The National Association of Minorities in Communications (NAMIC) announced Tuesday the unveiling of its “Digital Bridge Alliance Project,” an initiative designed to raise Internet awareness and increase the availability of computer equipment and Web connections for minority households in the United States.
Phase I of the project includes a television ad campaign and the distribution of literature in Spanish and English to explain different ways to get low-cost computers and Internet access. Phase II involves the deployment of computer equipment, training programs and broadband wiring to the communities that need it most.
Cable companies and such channels as HBO, Lifetime, MTV and Black Entertainment Television (BET) will start running public service announcements June 1st, using the tag line “Get connected. Our future depends on it.”
The project will get help from eMachines, which will donate personal computers to community centers. Other contributors include Aha!planet.com, a soon-to-be-launched Internet service provider; COM21, which supplies broadband access technology for businesses; the Sloan Group, a Web site design and marketing company; Technically Speaking: Project AIM Partnership; and the National Association of Minority Media Executives.
Answering the Call
The project is a response to President Clinton’s call for U.S. companies and organizations to get more involved in improving Internet access for people in underserved communities.
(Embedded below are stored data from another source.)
First-principles data

Compound, Space group, Case, Functional, Remark, Result
tetragonal KNaCdSnS4(1 0 0) surface, I-4, 13.9 Å thick layer, HSE06, -, mean nearest-neighbour distance 2.556 Å; slab thickness between the outermost nuclei 13.07 Å; smallest interatomic separation 2.311 Å
tetragonal Pb3Sn2SeTe4(1 1 0) surface, I4/mmm, 9.5 Å thick layer, HSE06, -, CBM depth below vacuum 3.66 eV
Sn2Ge2Si3C, Pm, -, SG4, doubtful: it includes the strain energy of another functional's geometry, enthalpy of formation 0.35 eV/atom
tetragonal Bi7SbO4S8, I4mm, -, HSE06+D3(BJ), doubtful: it includes the strain energy of another functional's geometry, "energy of mixing ΔE_mix (reference states: Bi2OS2 and Sb2OS2, both in space group P4/nmm) -2.823 meV atom⁻¹"
tetragonal TiTaCu(1 0 0) surface, P4/nmm, 8.0 Å thick layer, optB88-vdW, -, calculated bandgap 0.00 eV
tetragonal MgPd4Zn3, P4/mmm, "substitutional Pb on the Mg site (Pb_Mg), dopant: Pb, 12.5%", r²SCAN+SOC, -, density of states within about 0.4 eV of the Fermi energy 0.242 states/eV per atom
orthorhombic TiPtGe2(0 1 0) surface, Pmc21, 12.9 Å thick layer, r2SCAN, -, mean nearest-neighbour distance 2.529 Å; slab thickness between the outermost nuclei 11.15 Å; smallest interatomic separation 2.446 Å
tetragonal NaAg2AsO4, I-42m, "substitutional Bi on the As site (Bi_As), 1-in-4 replacement", mTASK, -, calculated largest spacing between adjacent energy levels near the Fermi level 1.142 eV; calculated E_gap (HOMO-LUMO) 1.142 eV
orthorhombic Pb3CdSSe3, Imm2, "free-standing 2D crystal, 2L", HLE17, doubtful, IP 5.74 eV
tetragonal HfZrO4, I41/a, "neutral Zr vacancy defect (Vac_Zr), 24-atom host supercell", PBEsol, "doubtful: the moment doesn't fit the electron count, so bands are partly filled on this k-mesh", cell spin magnetic moment 2.601 μ_B; maximum site-projected spin moment 0.585 μ_B
monoclinic La3LuO6, Cm, -, HSE06, -, average distance from Lu to its 7 nearest neighbors 2.444 Å; average distance from La to its 7 nearest neighbors 2.506 Å
YHf5N6, C2/m, "(010) surface, 14.5 Å film", PBEsol, doubtful, density of states within about 0.2 eV of the Fermi energy 0.377 states/eV per atom
monoclinic Sr3SeTeS, C2/m, -, HSE06, -, mean atomic volume 31.9 Å3/atom
ScZr4, C2/m, "neutral H interstitial, 30-atom cell, Sc-rich", HSE06, doubtful: it includes the strain energy of another functional's geometry, ΔEf -0.86 eV
tetragonal Pd3Sn, I4/mmm, "neutral Sn vacancy defect (Vac_Sn), 32-site supercell, μ_Pd at the Pd-rich limit", PBEsol, -, ΔEf 1.31 eV
monoclinic MgPb2SnSe4(0 1 0) surface, C2/m, 10.4 Å thick layer, PBEsol, -, CBM depth below vacuum 4.24 eV
orthorhombic Cu2GeS3, Imm2, "substitutional Mg on the Cu site (Mg_Cu), 1-in-10 replacement", HSE06, -, density of states within about 0.4 eV of the Fermi energy 0.090 states/eV per atom
tetragonal W2Mo5(1 0 1) surface, I4/mmm, 9.3 Å thick layer, rVV10, doubtful, density of states within about 0.2 eV of the Fermi energy 0.828 states/eV per atom
GeSi4C4Sn, Cm, "Ga substituting for Ge, 1 in 5", r²SCAN+SOC, doubtful: it includes the strain energy of another functional's geometry, substitution energy E_sub -0.26 eV
tetragonal Nb2TiMoC4, I-4m2, -, HISS, -, density of states within about 0.4 eV of the Fermi energy 0.319 states/eV per atom
L21 Co2MnGa, -, "substitutional Cd on the Mn site (Cd_Mn), 1-in-8 replacement", r2SCAN, -, "lattice parameter along the a axis 5.724 Å; doped-site bond distance d_avg, averaged over the 8 nearest neighbours 2.516 Å; ΔV/V (per-atom volumes) 2.490 %"
ScRhAu2, P4/mmm, "Mg substituting for Sc, 1 in 8", r2SCAN, -, substitution energy E_sub 1.15 eV
monoclinic Ba2YB2O6Cl, P21/m, "neutral O vacancy defect (Vac_O) (site 2 of 4), 48-site supercell, all Δμ = 0 relative to the elemental phases", HSE06, doubtful: it includes the strain energy of another functional's geometry, ΔEf 6.48 eV
rhombohedral HgZn3Se2Te2, R3m, "substitutional Cd on the Zn site (Cd_Zn) (site 2 of 3), 1-in-12 replacement", r2SCAN, -, calculated E_gap (HOMO-LUMO) 0.061 eV
tetragonal Y4RuNi3(1 1 0) surface, P4/mmm, 11.8 Å thick layer, SOGGA, -, WF 3.36 eV
rhombohedral CoPt2Al4(0001) surface, R-3m, 13.5 Å thick layer, r²SCAN+SOC, "doubtful: the average over energy may be far from the value at the Fermi level itself, and can even change the other way", density of states within about 0.2 eV of the Fermi energy 0.154 states/eV per atom
AgPt3Au4Al8, P1, -, PET-OMat-S (machine-learned potential), -, mean atomic volume 17.0 Å3/atom
ZnSnSi2O7, C2/c, "neutral Zn-on-Sn antisite, 44-atom cell", r²SCAN+D3(BJ)-ATM, -, cell spin magnetic moment 2 μ_B; maximum site-projected spin moment 0.234 μ_B
orthorhombic CoB(1 1 0) surface, Pnma, 7.8 Å thick layer, PBEsol, -, density of states within about 0.2 eV of the Fermi energy 0.560 states/eV per atom
Hf4NbC5, I4/m, "(100) surface, 7.2 Å film", r2SCAN, -, WF 3.22 eV
tetragonal Y5InGa2, I4/mcm, -, r²SCAN+D3(BJ)-ATM, -, density of states within about 0.4 eV of the Fermi energy 0.825 states/eV per atom
monoclinic Pb6S5Te, P2/m, -, MACE-MPA-0 (machine-learned potential), -, K0 46 GPa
Calculations on rhombohedral In4CdAs4Se(11-20) surface in R3m (4.3-Å-thick slab) with SOGGA yield a calculated smallest valence-to-conduction band gap at the same k-point of 1.550 eV. With DFT (r2SCAN), we obtain for NiAu5Cu6 in Cmmm a volume of 14 A^3/atom. Calculations on Ni3Cu in C2/m with hybrid DFT (HSE06) yield a calculated electronic band gap of 0.0 eV. With PET-MAD-S 1.6 (machine-learned potential), we obtain for orthorhombic PtSr2H6(110) surface in Cmce (10.3-Å-thick slab) a surface energy per unit area of 0.7 J/m^2. With PBEsol+D3(BJ), we obtain for a substitutional Be dopant (Be_Cu) in fcc Cu (dopant: Be, 6.25%) a mean density of states in a window of roughly ±0.4 eV centred on E_F of 0.285 states/eV per atom. With DFT (r2SCAN), we obtain for Ni substituting for Co (11-fold site) in MnCo5Ge3 in P63/mcm (1 in 20) (remark: not the ground state) a maximum site-projected spin moment of 3.507 Bohr magnetons. Calculations on orthorhombic AuNa2RbO2(001) surface in Pnnm (10.1-Å-thick slab) with DFT (r2SCAN) yield a surface energy per unit area of 0.6 J/m^2. With DFT (PBEsol), we obtain for trigonal Ga2NbZr3C2(11-20) surface in P3m1 (8.1-Å-thick slab) a surface energy per unit area of 2.3 J/m^2. Calculations on a (110) surface slab of RuBa2NaO6 (approx. thickness 12 Å, S instead of the outermost O) with DFT (PBEsol) yield a mean density of states in a window of roughly ±0.2 eV centred on E_F of 0.507 states/eV per atom, a DOS spin polarization near E_F of 85.14 % and a maximum site-projected spin moment of 1.132 Bohr magnetons. Calculations on the (100) surface of HgZn4Te5 in Imm2 (6.5 Å film) with PET-OMAD-S+D3(BJ) (machine-learned potential) yield a surface energy per unit area of 0.5 J/m^2. Calculations on tetragonal CoFeLaB2(100) surface in I-4m2 (5.4-Å-thick slab) with MACE-MPA-0 (machine-learned potential) yield a surface energy per unit area of 2.0 J/m^2. With MACE-MPA-0 (machine-learned potential), we obtain for a substitutional As impurity at the Se site (As_Se) (site 4 of 4) in hexagonal NbMo2VSe8 in P-6m2 (1 out of 24) (remark: doubtful: it includes the strain energy of another functional's geometry) a substitution energy E_sub of 1.5 eV. With MACE-MPA-0+D3(BJ) (machine-learned potential), we obtain for rhombohedral BiCs6SbTe6 in R3m a Θ_D (elastic) of 106.4 K. With hybrid DFT (HSE06), we obtain for orthorhombic SnCdGe2O7 in Imma a calculated largest eigenvalue gap in the neighborhood of the Fermi level of 2.470 eV and a calculated ε(lowest unoccupied) − ε(highest occupied) of 2.470 eV. With r2SCAN+D3(BJ), we obtain for a neutral missing Pd atom (Va_Pd) in cubic PdRuV6 in Pm-3 (32-atom supercell, elemental reference states) an E_form of 4.4 eV. Calculations on a neutral Ru-on-Pd antisite in RuPdGaAl in Pmmm (32-atom cell, from the pure elements) with PET-OMAD-S (machine-learned potential) yield an E_form of 0.5 eV. Calculations on a (010) surface slab of RuCs4O4 (with a thickness of about 13 Å, orientation given in the ordered crystal's own axes) with DFT (r2SCAN) yield an electron affinity of 2.7 eV. Calculations on a two-dimensional (2D) nanosheet of trigonal PdLi2Br6 in P-31m (thickness of 2 layers) with vdW-DF2 yield an electron affinity of 6.5 eV. With HSEsol+SOC, we obtain for cubic AlTl2NaF6 in Fm-3m a calculated electronic band gap of 5.4 eV. Calculations on a substitutional Pt impurity at the Fe site (Pt_Fe) (next to 8 Fe) in D03 Fe3Ge (dopant: Pt, 16.7%) with DFT (LDA) yield a mean density of states in a window of roughly ±0.4 eV centred on E_F of 0.882 states/eV per atom, a DOS spin polarization near E_F of -31.63 %, a net spin magnetization integrated over the cell of 10.93 Bohr magnetons and a maximum site-projected spin moment of 2.304 Bohr magnetons. Calculations on a neutral missing S atom (v_S) (site 2 of 4) in triclinic MoLiS2 in P-1 (calculated in a cell of 32 atoms) with DFT (r2SCAN) yield an average nearest-neighbor outward relaxation at the defect site of -0.001 Å and a largest displacement of a host atom of 0.101 Å. With r2SCAN+D3(BJ)-ATM+SOC, we obtain for a substitutional Ga impurity at the Ge site (Ga_Ge) (site 1 of 3) in tetragonal Au3MgBa2Ge4 in P-4m2 (1 out of 16) (remark: doubtful: it includes the strain energy of another functional's geometry) a substitution energy E_sub of -0.3 eV. With SCAN+rVV10, we obtain for orthorhombic InSrP(100) surface in Pnma (14.8-Å-thick slab) a mean density of states in a window of roughly ±0.2 eV centred on E_F of 0.400 states/eV per atom. With DFT (r2SCAN), we obtain for a substitutional Al impurity at the Zn site (Al_Zn) in monoclinic Sn2Zn2Rb3Cs in Pm (1 out of 8) a net spin magnetization integrated over the cell of 1 Bohr magnetons and a maximum site-projected spin moment of 0.119 Bohr magnetons.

Reports indicate that the gap in Internet use between primarily white, upper middle class families in the suburbs and minority families in urban or deep rural communities is not only wide, but growing wider. It has been widely reported that whites are more likely to have Internet access than African-Americans or Hispanics.
“Although technology is growing tremendously, equal access for people of color is still an important issue that must be addressed,” said NAMIC President Joe Lawson. “All communities have a right to be a part of the information age.”
Building Goodwill, Revenues
While the initiative will undoubtedly generate goodwill, cable companies also stand to benefit from an increase in the number of people getting online.
More computer users with Internet skills will likely translate into more subscribers to broadband Internet service. While the number of cable modem subscriptions increased by 44 percent from the first quarter of 1999 to the same period this year, only 2.3 million U.S. homes currently have the service, according to a recent study by Telecommunications Reports International.